Ellē (pronounced ell-ee) is the latest venture from Bad Saint and Room 11 owner Nick Pimentel and Paisley Fig founder/pastry chef Lizzy Evelyn. The name is not just a tribute to Heller’s, which closed in late 2014, but also an ode to Evelyn’s “feisty, strong-willed” grandmother, Ellie, who passed down several recipes.
Heller’s was an inspiration in other ways, too. The design of the space imagines what the bakery would have looked like when it first opened in the 1920s. Plus, the casual all-day spot will carry on the baking legacy of its predecessor, right down to resurrecting its 25-year-old rotating convection oven. Ellē is working out the kinks with limited hours and limited menu this week, but the daytime cafe officially opens on Monday, January 29, and evening service will begin a few days later.
Every day, you’ll find baguettes and country loaves, plus a weekly rotating bread such as fennel raisin or sesame wheat. A pastry case will be filled with scones, muffins, guava turnovers, maple-glazed doughnuts, and other baked goods. You’ll also find celebration cakes (customizable if you pre-order) and smaller, single-serving cakes.
The morning pastries will be accompanied by a full coffee program run by Evan Colondres, whose varied resume includes stints as a barista at Peregrine, general manager at Sally’s Middle Name, and sous chef at Little Serow.
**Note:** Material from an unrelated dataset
{"formula": "triclinic C₆H₄CuN₅", "sg": "P1̄, triclinic", "case": "conduction electrons", "xc": "HSE06 + SOC", "remark": "The electrons are so heavy that they may hop rather than move in bands, which the calculation assumes", "thermoelectric power (TEP) at 900 K with doping of 1e+18 per cubic centimetre [uV/K]": -804, "thermoelectric power (TEP) at 900 K with doping of 1e+19 per cubic centimetre [uV/K]": -606, "thermoelectric power (TEP) at 900 K with doping of 1e+20 per cubic centimetre [uV/K]": -407, "thermoelectric power (TEP) at 900 K with doping of 1e+21 per cubic centimetre [uV/K]": -209}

Chef Brad Deboy, formerly of Blue Duck Tavern, will devote his talents to the art of the sandwich by day. (He’s busy masterminding the perfect egg and cheese, but vegans will find something too.)
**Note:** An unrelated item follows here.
Calculated properties

We ran r2SCAN on Sc₆FeTe₂ (P6̄2m) and found that its atomic volume is 22.0 A^3/atom. We ran r2SCAN on NaFeO₃ (R3̄) and found that its maximum local magnetic moment is 2.31 μ_B, its magnetic polarization J is 0.00 T and its min(E_non-FM) − EFM is -101 meV per magnetic atom. We ran r2SCAN on Rb₂Sn₂O₃ (R3̄m) and found that its magnetic moment per atom is 0.00 μ_B/atom. When CoF2 (P42/mnm) is calculated with r²SCAN+U, the maximum local magnetic moment is 2.64 μ_B, the magnetic polarization J is 0.00 T and the min(E_non-FM) − EFM is -12 meV per magnetic atom. As measured, it has an ordered moment of 2.57 μB (rutile, powder, for Co, neutron diffraction). When Ga₂RuOS₂ (P2₁/c) is calculated with r²SCAN+rVV10, the atomic volume is 17.2 A^3/atom. When Ni₂InGaO₅ (P6₃/mmc) is calculated with r²SCAN+U, the magnetic moment per atom is 0.00 μ_B/atom. We ran PBEsol on BeHf₂O₄ (I4/mmm) and found that its atomic volume is 9.3 A^3/atom. When BaIrO₄ (P1̄) is calculated with r2SCAN, the atomic volume is 16.4 A^3/atom. We ran r2SCAN on LaTiO₂N(100) surface (Pna2₁) and found that its ionization potential is 4.98 eV. When Mg₃GeO₅ (C2/m) is calculated with r2SCAN, the atomic volume is 10.3 A^3/atom. We ran r2SCAN on NpN₂ (Fm3̄m) and found that its atomic volume is 11.9 A^3/atom. As measured, it has a volume of 12.57 Å³/atom (298 K, diffraction). When Au₂RuO₅ (Imma) is calculated with r2SCAN, the magnetic moment per atom is 0.00 μ_B/atom.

Around 5 PM, the bar and full-service restaurant will open. Deboy is working on an unfussy, vegetable-heavy menu with lots of house-fermented ingredients and plenty of dishes incorporating the bakery’s bread. A team with impressive resumes is behind the drinks. Sean McPherson (Room 11, Columbia Room) will run the bar, while Alaina Dyne (Komi, Little Serow) serves as sommelier and service director. “It’s kind of all over,” Pimentel says of the cocktails and wine.
The dishes won’t stick to one cuisine either. A Miami native, Deboy cooked a little bit of everything—steak, Mediterranean, Indonesian, Thai—before coming to Washington and working at Vidalia and Blue Duck Tavern. He also wants his cooks to be able to contribute something from their own heritages to the menu. Echoing a common refrain of chefs lately, Deboy says, “We’re going to cook the food that we like to eat.”
The evening menu will kick off with a handful of snacks, which might include potato croquettes with gruyere or chicken liver mousse with sunchoke fries. More substantial dinner dishes will follow in the coming weeks: grain salads, spiced grilled carrots with carrot-top pesto, grilled cheese with broccoli, smoked fish, several pastas, and some “fun” larger format dishes that feed at least two.
“We can possibly change the menu here every day,” Deboy says.
A lot of the components will be cured and fermented in-house, whether it’s charcuterie, miso, pickles, sweet-spicy mustard, or hot sauce. The goal is to have a zero-waste kitchen where even vegetable scraps are turned into vinegars. Some of the condiments will be jarred and sold.
“I like to make weird things taste good,” Deboy says.
Ellē. 3221 Mt Pleasant St., NW.
CORRECTION: Ellē will serve coffee from Small Planes Coffee, not Paper Plane Coffee Co.